Thailand: Getting there

Thailand: Getting there

"Please," a breathy, whispered plea sneaks out from my lungs.

The last of my strength and courage launches me off of the wall I just spent the last, how long was it?, struggling and fighting up. Up to my left, and slightly behind me, is the tapered tail, no thicker than I am, of a massive stalactite that starts a hundred feet higher up Thaiwand Wall.

My hands had already ran the course of its smooth surface over and over again; its only offering was a knuckled protrusion I could balance the big toe of my left foot on, good for counterbalance and not much more. My only hope was that further up the rock, beyond where I could reach, was something that would offer my overworked fingers purchase.

As my body twists to face the bay and I step out onto nothing, my view changes from the limestone wall to the entirety of Railay, laid out before me.

Tonsai Bay

Three hundred feet below, Railay Bay dances in the sun, tropical rays sparking off its glistening blue shallows. Longtail boats cut white lines across its surface, their cacophony reaching me as a muted echo of a roar after bouncing off the cliffs that encircle the waters. That buzz is the only reply the world gives me.

Don't let me fall.

This should not have been so hard. Why is this so hard? God I'm exhausted.

I really, really don't want to fall.

Maybe this was a bad idea.

 

It had been 60 hours since I had slept lying down.  A day had passed since my last real meal, and I've had nearly as much beer (a Chang on the boat in) as water today. And yet, I was climbing the hardest route of my life. My journal entry for the 16th of March sums it up with the line: "This may have been a mistake," and, after a few pages summing things up, "What a fucking day." (If you'll pardon my French)

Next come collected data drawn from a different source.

Simulation summary

GeLaPd<sub>2</sub>Sb (space group No. 129) by DFT-PBEsol => computed band gap 0.00 eV
intermetallic SrLa<sub>5</sub>Au<sub>6</sub> (space group No. 65) by SG4 => computed band gap 0.00 eV
intermetallic SrCa<sub>2</sub>Al, thin (110)-oriented layer, slab thickness of about 8 Å, indexed in the ordered cell, Ca atoms nearest the surface replaced with Y by DFT-HSE06 => computed band gap 0.00 eV
intermetallic Ti<sub>3</sub>CuZn<sub>2</sub> (space group No. 123), (110)-oriented surface, 5.9 Å thin film by HSE03 => computed band gap 0.00 eV
CsRbAg<sub>6</sub>Te<sub>4</sub> (cesium rubidium silver telluride) (space group No. 12) by HISS+SOC => computed band gap 2.63 eV
intermetallic Zr<sub>4</sub>AuGa (space group No. 124) by DFT-r2SCAN => computed band gap 0.00 eV
Sc3Pd2Cu (space group P-3m1) by HSE12 => computed band gap 0.00 eV
intermetallic Fe<sub>5</sub>Co<sub>3</sub>Pt<sub>2</sub> (space group No. 123), (110)-oriented surface, 7.7 Å thin film by DFT-HSE06 => computed band gap 0.00 eV
intermetallic Fe<sub>4</sub>Al<sub>3</sub>, thin (001)-oriented layer, thickness ≈ 10 Å, indexed as {100} in the underlying cubic cell by HISS => computed band gap 0.00 eV
intermetallic SrPd<sub>2</sub>InSn (space group No. 129), (100)-oriented surface, 9.3 Å thin film by DFT-HSE06 => computed band gap 0.00 eV
Sc2GaSn3, (001) film, about 8 Å thick (on the ordered crystal's own axes), with Zn for the outermost Sn by HISS+SOC => computed band gap 0.00 eV
intermetallic BaPt<sub>2</sub>Zn<sub>2</sub> (space group No. 139), (100)-oriented surface, 6.5 Å thin film by DFT-PBEsol => computed band gap 0.00 eV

DFT results

sulvanite-type Cu3NbS4 | r2SCAN0 | computed band gap 3.53 eV
spinel ZnCr2S4 | vdW-DF-cx | isotropic shear modulus 38.7 GPa | isotropic Young's modulus 102 GPa | isotropic Poisson's ratio 0.319 | elastic constant C11 137 GPa | elastic constant C12 72.9 GPa | elastic constant C13 72.9 GPa
MgCr2O4 [Cmcm] | HSEsol | elastic constant C33 408 GPa | elastic constant C44 142 GPa | elastic constant C66 139 GPa
2D layered perovskite Cs3Sb2I9, structure relaxed with r2SCAN+rVV10 | r2SCANh | computed least direct gap 1.97 eV
Sr(NO3)2 [Pa-3, #205] | r2SCAN+D4 | lattice constant a 7.732 Å [experimental value: a = 7.826 Å (cubic)]
beta′-MgAg | vdW-DF-cx | isotropic shear modulus 30.9 GPa | isotropic Young's modulus 80.8 GPa | isotropic Poisson's ratio 0.309 | elastic constant C11 88.3 GPa | elastic constant C12 61.4 GPa | elastic constant C13 61.4 GPa [experimental value: C11 85 GPa, C12 57.65 GPa (beta', single crystal, 200 K)]
L10 NbIr | B3LYP | lattice constant a 2.885 Å | lattice constant c 3.906 Å [experimental value: a = 2.85, c = 3.861 Å (diffraction)]
columbite-type NiNb2O6 | DFT (PBE) | lattice constant a 14.119 Å | lattice constant b 5.745 Å | lattice constant c 5.054 Å [experimental value: a = 14.022, b = 5.675, c = 5.015 Å (diffraction, on the paper's own axes)]
cubic perovskite BaTiO3 | revTPSS | volume 12.8 Å³/atom [experimental value: volume 13.61 Å³/atom (diffraction)]
Mg2Pb [Fm-3m] | optB86b-vdW | bulk modulus 37 GPa [experimental value: bulk modulus 38.6 GPa]
perovskite KCoF3 | DFT-LDA (remark: the same as without the splitting, since it is a metal in LDA) | highest phonon at Γ with LO-TO splitting 486 cm⁻¹
c-ZrO2 | optB86b-vdW | volume 11.0 Å³/atom [experimental value: volume 10.99 Å³/atom (diffraction)]
C40 VSi2 [P6_422, #181] | DFT (PBE) | lattice constant a 4.566 Å | lattice constant c 6.365 Å [experimental value: a = 4.6, c = 6.4 Å (hexagonal)]
Ba2CoWO6 [Fm-3m, #225] | B3LYP | magnetic moment 0.30 μB/atom [experimental value: saturation moment per atom 0.21 μB (in a saturating field, 1.6 K, pulsed-field magnetization)]
orthorhombic BeSiN2 [Pna21] | rev-vdW-DF2 | volume 8.4 Å³/atom [experimental value: volume 8.36 Å³/atom (diffraction)]
rock salt CrN [Fm-3m, #225] | r2SCAN0 | bulk modulus 288 GPa [experimental value: bulk modulus 257 GPa (powder, 300 K, synchrotron X-ray diffraction in a large-volume press)]
YGa [Cmcm, #63] | DFT (PBEsol) | volume 23.2 Å³/atom [experimental value: volume 23.79 Å³/atom (diffraction)]
Eu2ZnGe2OS6 [P-421m] | LAK | spin moment of Eu 6.85 μB
YCrO4 [I4_1/amd, #141] | HSEsol | computed band gap 2.18 eV
antifluorite Li2Te [Fm-3m, #225] | BLYP | formation energy -1.18 eV/atom [experimental value: formation enthalpy -355.64 kJ/mol, or -1.2287 eV/atom (298.15 K)]
IrSe2 [Pnma, #62] | BEEF-vdW | lattice constant a 21.378 Å | lattice constant b 3.813 Å | lattice constant c 6.059 Å [experimental value: a = 20.94, b = 3.74, c = 5.93 Å (diffraction, on the paper's own axes)]
scacchite (MnCl2) | HSE06+D3 (remark: D3 may have made this false) | computed least direct gap 5.07 eV
Li2PbGeS4 [I-42m, #121] | vdW-DF-cx | lattice constant a 6.533 Å | lattice constant c 7.687 Å [experimental value: a = 6.522, c = 7.76 Å]
CsCeCdSe3 [Cmcm, #63] | optB86b-vdW | lattice constant a 4.388 Å | lattice constant b 15.690 Å | lattice constant c 11.352 Å [experimental value: a = 4.388, b = 15.758, c = 11.424 Å (153 K, diffraction, on the paper's own axes)]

Q: What does DD-PBE0 on HSE06 geometries give for the point defect Os_i in Si (charge +1, spin 1/2, about D2d symmetry, nucleus: Os with 10 Si at 2.45 to 2.75 Å, part of the defect and with the most spin) (remark: sensitive to the k-mesh)?
A: The site spin magnetisation (Voronoi-cell integration) is 0.370 electrons.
First-principles data

Q: What does r2SCAN+rVV10 give for Rb4NaNp3Se8 in No. 166?
A: The magnetic moment is 0.6 Bohr magnetons per atom.

Q: What does DFT-r2SCAN give for Ti6Ir5Zn in No. 12?
A: The nearest-neighbour bond length d(Ti–Ir) is 2.56 Å and the nearest-neighbour bond length d(Ti–Zn) is 2.69 Å.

Computed values

RPBE run on AlCd4O8V (#10) finished: E_f = -1.5 eV atom⁻¹
CHGNet 0.3.0 (machine-learned potential) run on CoNa2NiO4 (#164), under biaxial strain of +0.8% in the (0001) plane finished: energy difference ΔE with respect to the unstrained lattice = 0.744 meV/atom, mean in-plane stress (negative in compression) = 1.494 GPa
non-SCC DFTB (tight binding) run on O2Si (#141) finished: E − E(P41212) = 311.1 meV/atom
DFT-r2SCAN run on ordered Hf0.25Ti0.75O2 (#13), 50% unlike-species pairs, P2/c ordering (remark: doubtful: it includes the strain energy of another functional's geometry) finished: total-energy difference E − E(ordered C222) = 1.359 meV/atom
PBE+U run on O4SiTi (#82) finished: softest optical mode frequency at q = 0 (negative if unstable) = 83.39 cm⁻¹
DFT-PBE run on TaSiC2 (P63mc) finished: electronic DOS in a window of about ±0.2 eV centered on the Fermi energy = 0.350 states/eV per atom
DFT-PBEsol run on AlGaInP3 (#8) finished: aggregate compressional wave velocity VP = 5.929 km s⁻¹, S-wave velocity of the polycrystalline material = 3.318 km s⁻¹, ΘD (elastic) = 393.4 K
PET-OMat-S (machine-learned potential) run on CoFe (#74), initial symmetry C2/m finished: atomic volume = 11 Å³/atom; vs lab value: CoFe (Pm-3m): volume = 11.66 Å³/atom (diffraction)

Calculated properties

compound; symmetry; system; functional; remark; result
monoclinic PdAu3Cu2Sn8; Pm; -; DFT (r2SCAN); -; "electronic DOS in a window of about ±0.4 eV centered on the Fermi energy 0.358 states/eV per atom; excess enthalpy over a mechanical mixture of R-3m Pd2CuSn4 and R-3m Au2CuSn4 -2.630 meV/atom"
tetragonal Ra2ZrO4; I4/mmm; neutral vacant Zr site, 35-atom supercell, elemental reference states; DFT (r2SCAN); -; ΔEf 16.28 eV
MgCd2Zn2S5; Cm; -; r²SCAN+D4; -; conduction-band effective mass 0.20 mₑ
Zr4NiS8; C2/m; (100) surface, 8.4 Å film; DFT (r2SCAN); -; calculated band gap 0.00 eV
orthorhombic ZrHf2Se; Cmcm; -; DFT (r2SCAN); -; incompressibility 125 GPa
Hf6PtTe2; P-62m; (10-10) surface, 19.8 Å film; DFT (PBEsol); -; electronic DOS in a window of about ±0.2 eV centered on the Fermi energy 0.802 states/eV per atom
AgCu2I4; I-4; neutral Ag vacancy, 35-atom cell; hybrid DFT (HSE06); -; electronic DOS in a window of about ±0.4 eV centered on the Fermi energy 0.706 states/eV per atom
monoclinic K2RbAg3O6; P2/m; -; DFT (PBEsol); doubtful; "average high-frequency dielectric constant 4.998; n∞ (orientational average) 2.236"
cubic SrRhAs; P213; (001) surface, 13.0 Å thick film; DFT (LDA); -; work function φ 3.61 eV
tetragonal Au6Si; P4/mmm; neutral vacant Au site (site 2 of 3), 28-atom host supercell, Si-rich regime; MACE-MPA-0 (machine-learned potential); -; ΔEf 0.34 eV
Zr2CoGe; P21/m; (001) surface, 13.7 Å film; hybrid DFT (HSE06); -; calculated band gap 0.00 eV
tetragonal RhAg8; I4/mmm; neutral vacant Ag site (next to 11 Ag and 1 Rh), 27-atom host supercell; HSEsol; -; electronic DOS in a window of about ±0.4 eV centered on the Fermi energy 0.340 states/eV per atom
tetragonal Ni2ZrGe2; P4/nmm; (100) surface, 3.8 Å thick film; TM; -; work function φ 4.50 eV
trigonal La6Sb2AsBr6; P-31m; -; vdW-DF2; -; electronic DOS in a window of about ±0.4 eV centered on the Fermi energy 0.487 states/eV per atom
Ba2Ca2ZnCd; Pm; -; DFT (r2SCAN); -; "calculated density 3.594 g/cm³; mean nearest-neighbour (NN) spacing 3.172 angstrom; average bond length from Zn to its 2 closest atoms 2.816 angstrom; average bond length from Cd to its 2 closest atoms 2.816 angstrom"
tetragonal ordered BaIn0.5Ga1.5Ge2; P-4m2; neutral In-on-Ge antisite defect (site 3 of 3), 30-atom host supercell; hybrid DFT (HSE06); -; electronic DOS in a window of about ±0.4 eV centered on the Fermi energy 0.246 states/eV per atom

First-principles data

Task: estimate the AM05 result for Al₃Ni₂ (R3̄m).
Answer: mean atomic volume 12.9 Å3/atom

As measured, AlScO3 (Pnma) has a volume of 9.30 Å³/atom (293 K, diffraction).
Q: What does PBE give for AlScO3 (C2/m)?
A: The mean atomic volume is 10.7 Å3/atom.

Experiment gives InN (P63mc) a volume of 15.39 Å³/atom (diffraction).
Task: estimate the SCAN result for cubic InN.
Answer: mean atomic volume 15.6 Å3/atom

Q: What does PET-OMAD-S+D3(BJ) (machine-learned potential) give for WMoSTe₂Se (Pmn2₁)?
A: The mean atomic volume is 20.3 Å3/atom.

Q: What does PBE give for Ti₂Pt₂SiGe (P4̄m2)?
A: The mean atomic volume is 17.5 Å3/atom.

Task: estimate the RPBE result for AuCuSn₈ (C222).
Answer: mean atomic volume 26.7 Å3/atom

As measured, LiZnN (F-43m) has a volume of 9.67 Å³/atom (diffraction).
Q: What does PBEsol give for Nowotny–Juza LiZnN?
A: The mean atomic volume is 9.6 Å3/atom.

Task: estimate the PBEsol result for TiVSi₄ (Amm2).
Answer: mean atomic volume 13.3 Å3/atom

Q: What does PBEsol give for TiAg₃ (Pm3̄m)?
A: The mean atomic volume is 17.0 Å3/atom.

Task: estimate the r2SCAN result for AlI₃O₉ (P6₃).
Answer: mean atomic volume 14.2 Å3/atom

Q: What does PBEsol give for HfTeH₂ (P4/mmm)?
A: The mean atomic volume is 20.3 Å3/atom.

Task: estimate the PBE result for Mg₂GeSiO₆ (R3).
Answer: mean atomic volume 9.5 Å3/atom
Computed values

r²SCAN run on tetragonal ThNBr [No. 129] finished: ρ_calc = 8.02 g/cm^3, decomposition energy (negative if stable) = -332 meV per atom, E_coh = 6.26 eV/atom
r²SCAN run on orthorhombic CaMg2Hg [No. 63] finished: solar absorptance α_s (flat surface) = 29 %, plasmonic quality factor −ε_1/ε_2 at 350 nm = 1.28, reflectivity R(λ = 350 nm) = 62 %, daylight transmittance at a film thickness of 10 nm = 24 %, reflectance difference between polarizations at 350 nm = 14 points, ratio of the second-largest to the largest principal plasma energy = 0.95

First-principles data

Sr2SnI6 (C2/m), sheet, 1 layer by optB86b-vdW -> ionization energy 6.28 eV
KCd2Zn2As3 (11-20) (R-3m), slab thickness = 4.2 Å by HSE12 -> ionization energy 4.52 eV
ordered Hf0.5Ti0.5SSe (Pm), atomically thin sheet, 1 ML by r2SCAN meta-GGA -> ionization energy 5.82 eV
tin(II) chloride (C2/m), atomically thin sheet, 1 ML by optB86b-vdW (remark: doubtful: the cells may differ in a second way, such as a distortion that only some of them made, so their differences needn't come from the stated change) -> ionization energy 6.47 eV; vs expt.: SnCl2 (Pnma): ionisation energy = 6.6 eV (film, UPS)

With HSE06, we obtain for Mg₂GaSbN₄ [No. 31] a calculated direct band gap of 2.70 eV, a mass per unit volume of 4.81 g/cm^3 and an energy relative to the most stable decomposition products of 30 meV/atom.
{"compound": "iridium oxide", "space_group": "P4₂/mnm, No. 136", "system": "F_{O} defect, 1/16 substitution", "method": "DFT (PBEsol)", "remark": "doubtful: it includes the strain energy of another functional's geometry", "substitutional energy [eV]": 0.57}
{"compound": "manganese selenide", "space_group": "R3̄m, No. 166", "system": "Fe_{Mn} defect, 1/14 substitution", "method": "DFT (r2SCAN)", "remark": "doubtful: it includes the strain energy of another functional's geometry", "substitutional energy [eV]": 1.70}
{"compound": "ScAl₂N₃", "space_group": "P6₃mc", "system": "mercury on the scandium site, 1 in 6", "method": "DFT-LDA", "remark": "doubtful: it includes the strain energy of another functional's geometry", "substitutional energy [eV]": 6.83}
{"compound": "TiMoCo", "space_group": "Ima2, No. 46", "system": "Pt_{Co} defect, 1/8 substitution", "method": "DFT (PBE)", "remark": "doubtful: it includes the strain energy of another functional's geometry", "substitutional energy [eV]": -0.47}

Simulation summary

cubic HfFeRuGe (#216) (evaluated at temperature T = 300 K) was studied in r2SCAN, where its κ$_{lat}$ equals 14 W/m-K, its isotopically pure lattice thermal conductivity equals 16 W/m-K, its κ$_L$ at 100 nm grain size equals 9.4 W/m-K, its lattice component of thermal diffusivity equals 5.2 mm²/s, its ρc_v equals 2.73 MJ/(m³ K) and its anharmonic linewidth/frequency (heat-capacity-weighted, %) equals 0.44.

Within r2SCAN+rVV10, tetragonal Cd$_2$SnGeAs$_4$ (#82) (evaluated at temperature T = 300 K) is found to have a lattice thermal conductivity (κ$_l$) along [100] of 7.0 W/m-K, a κ$_L$ along b of 7.0 W/m-K and a lattice thermal conductivity κ$_l$ in the c direction of 6.7 W/m-K.

Within r2SCAN, monoclinic CdSiAsP (#9) (evaluated at temperature T = 300 K) is found to have a κ$_{lat}$ of 9.9 W/m-K, an isotopically pure lattice thermal conductivity of 10 W/m-K, a κ$_L$ at 100 nm grain size of 3.2 W/m-K, a lattice component of thermal diffusivity of 6.1 mm²/s, a ρc_v of 1.62 MJ/(m³ K) and an anharmonic linewidth/frequency (heat-capacity-weighted, %) of 0.92.

Within r2SCAN+rVV10, monoclinic Ge$_2$SiAs$_3$ (#12) (evaluated at temperature T = 300 K) is found to have a κ$_{lat}$ of 17 W/m-K, an isotopically pure lattice thermal conductivity of 18 W/m-K, a κ$_L$ at 100 nm grain size of 7.5 W/m-K, a lattice component of thermal diffusivity of 11 mm²/s, a ρc_v of 1.61 MJ/(m³ K) and an anharmonic linewidth/frequency (heat-capacity-weighted, %) of 0.39.

Zr2NiRuBi2 (I-42d) (at 300 K) was studied in r2SCAN, where its lattice thermal conductivity (κ$_l$) along [100] equals 10 W/m-K, its κ$_L$ along b equals 10 W/m-K and its lattice thermal conductivity κ$_l$ in the c direction equals 9.5 W/m-K.

rhombohedral Al$_2$S$_3$ (#167) (evaluated at temperature T = 600 K) was studied in r2SCAN, where its lattice thermal conductivity (κ$_l$) along [100] equals 4.7 W/m-K, its κ$_L$ along b equals 4.7 W/m-K and its lattice thermal conductivity κ$_l$ in the c direction equals 6.2 W/m-K.

Within r2SCAN+rVV10, BaTbAgTe3 (Cmcm) (at 300 K) is found to have a lattice thermal conductivity (κ$_l$) along [100] of 2.0 W/m-K, a κ$_L$ along b of 0.99 W/m-K and a lattice thermal conductivity κ$_l$ in the c direction of 1.2 W/m-K.

triclinic Ba$_3$Si$_2$B$_6$O$_{16}$ (#2) (evaluated at temperature T = 300 K) was studied in r2SCAN, where its lattice thermal conductivity (κ$_l$) along [100] equals 4.5 W/m-K, its κ$_L$ along b equals 2.0 W/m-K and its lattice thermal conductivity κ$_l$ in the c direction equals 4.0 W/m-K.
Simulation summary

In the lab, bulk NpN (NaCl type, Fm-3m) shows a band gap of 0 eV (metallic, no gap). Calculations on the (001) surface of NpN in Fm-3m (9.6 Å film) with HISS yield a computed band gap of 0.00 eV.
Calculations on a (101̄0) slab of hexagonal Sc₃MnAl₃Si₂ in #189 (22.8-Å-thick slab) with HSE06 hybrid DFT (remark: not the ground state; doubtful: it includes the strain energy of another functional's geometry) yield a surface energy of 1.51 J/m².
With WC, we obtain for a (001) slab of orthorhombic ScHfAg in #62 (18.1-Å-thick slab) (remark: doubtful: it includes the strain energy of another functional's geometry) a surface energy of 2.17 J/m².
Calculations on the point defect Mgᵢ⁰ in monoclinic SrMg₈Zn₄ in #12 (26 atoms per supercell, pure elements as reference) with HSE06 hybrid DFT (remark: doubtful: it includes the strain energy of another functional's geometry) yield a formation energy of 1.63 eV.
With r2SCAN+D3(BJ), we obtain for the point defect Sn_Ge⁰ (next to 6 Se) in trigonal Sn₂Ge₂S₃Se₅ in #156 (supercell of 36 atoms) a mean outward shift of the defect site's first shell of neighbours of 0.108 Å and a largest shift of a host atom of 0.115 Å.
With r2SCAN+SOC, we obtain for the point defect V_Ba⁰ in tetragonal Ba₂Cu₄SnGe₃ in #115 (30 atoms per supercell, pure elements as reference) (remark: doubtful: it includes the strain energy of another functional's geometry) a formation energy of 3.65 eV.
With GGA-PBEsol, we obtain for tetragonal TaRu₂In in #123 a formation energy of -0.32 eV per atom.
Calculations on the point defect Al_Mg in tetragonal CaMg₄Pd₂ in #136 (1 out of 16) with GGA-PBEsol yield a substitution energy of -0.43 eV.
With r2SCAN+SOC, we obtain for the point defect V_U⁰ in orthorhombic UNiO₄ in #74 (supercell of 24 atoms) (remark: doubtful: the moment doesn't fit the electron count, so bands are partly filled on this k-mesh) a net spin moment of the cell of 4.512 μB, a largest spin moment on one atom of 1.035 μB and a largest orbital moment on one atom, in size of 0.082 μB.
Calculations on tetragonal CaCu₄P₂ in #136 with BLYP (remark: doubtful: it includes the strain energy of another functional's geometry) yield a formation energy of -0.38 eV per atom.
Calculations on the point defect V_Ag⁰ (next to 3 Ag, 3 Ir and 8 Sc) in rhombohedral Sc₄IrAg₃ in #166 (supercell of 32 atoms) with MGGAC yield a density of states within about 0.4 eV of the Fermi level of 0.723 states/eV per atom.
Calculations on P substituting for O in CaOF in C2/m (1 in 8) with r2SCAN+D4 yield a net spin moment of the cell of 1 μB and a largest spin moment on one atom of 0.151 μB.
With SevenNet-l3i5 (machine-learned potential), we obtain for a (010) slab of monoclinic Mg₅CdS₆ in #12 (5.5-Å-thick slab) a surface energy of 0.98 J/m².
With r2SCAN+rVV10, we obtain for triclinic Li₆Nb₂PO₆ in #1 (pair in the middle configuration) (remark: doubtful) an interaction energy of the pair (negative for attraction) of -0.325 eV.
With r2SCAN meta-GGA, we obtain for a (100) slab of tetragonal Nb₄CrN₅ in #87 (10.3-Å-thick slab) a work function of 3.06 eV.
Calculations on rhombohedral BaLaTe₂ in #166 with HSE06 hybrid DFT (remark: doubtful: it includes the strain energy of another functional's geometry) yield a formation energy of -1.90 eV per atom.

Well, no sleep lying down unless you count this, but I sure didn't
Well, no sleep lying down unless you count this, but I don't

北京 || Beijing

It's hard to decide where, or when, rather, I should start my Thailand posts. The trip from Denver to Tonsai left us a bit disconnected from time. The flight in to Beijing was long enough that I found myself looking forward to the meals not because I was hungry, but because eating was something that would break the monotony. The airport itself was huge and empty, and surrounded by a perpetual smog we never saw beyond. Beijing Airport

Eating was also a tool that helped us pass time in the cathedral-like Beijing airport, where some Japanese travelers were nice enough to take a picture of Ken and I indulging in the fanciest Pizza Hut you've ever seen. That was our last meal before breaking ourselves.

Beijing Airport Pizza Hut

 

Phuket

On the flight from Beijing to Phuket my phone's alarm went off letting me know I was about to miss an afternoon math class back in Laramie. Outside, over the Phuket peninsula, it was half an hour past midnight.

Through my window I could see road lights turning towns red and yellow, with cool blue highway lights scattered randomly in the darkness between them? This is from my journal entry for the 15th, flying into Phuket, where boredom had me trying to be fancy with words:

In places the water of the coast glows golden from the lights of a town on the bay. Small islands just off the coast are visible as starkly dark shapes rimmed in halos of glowing sea water.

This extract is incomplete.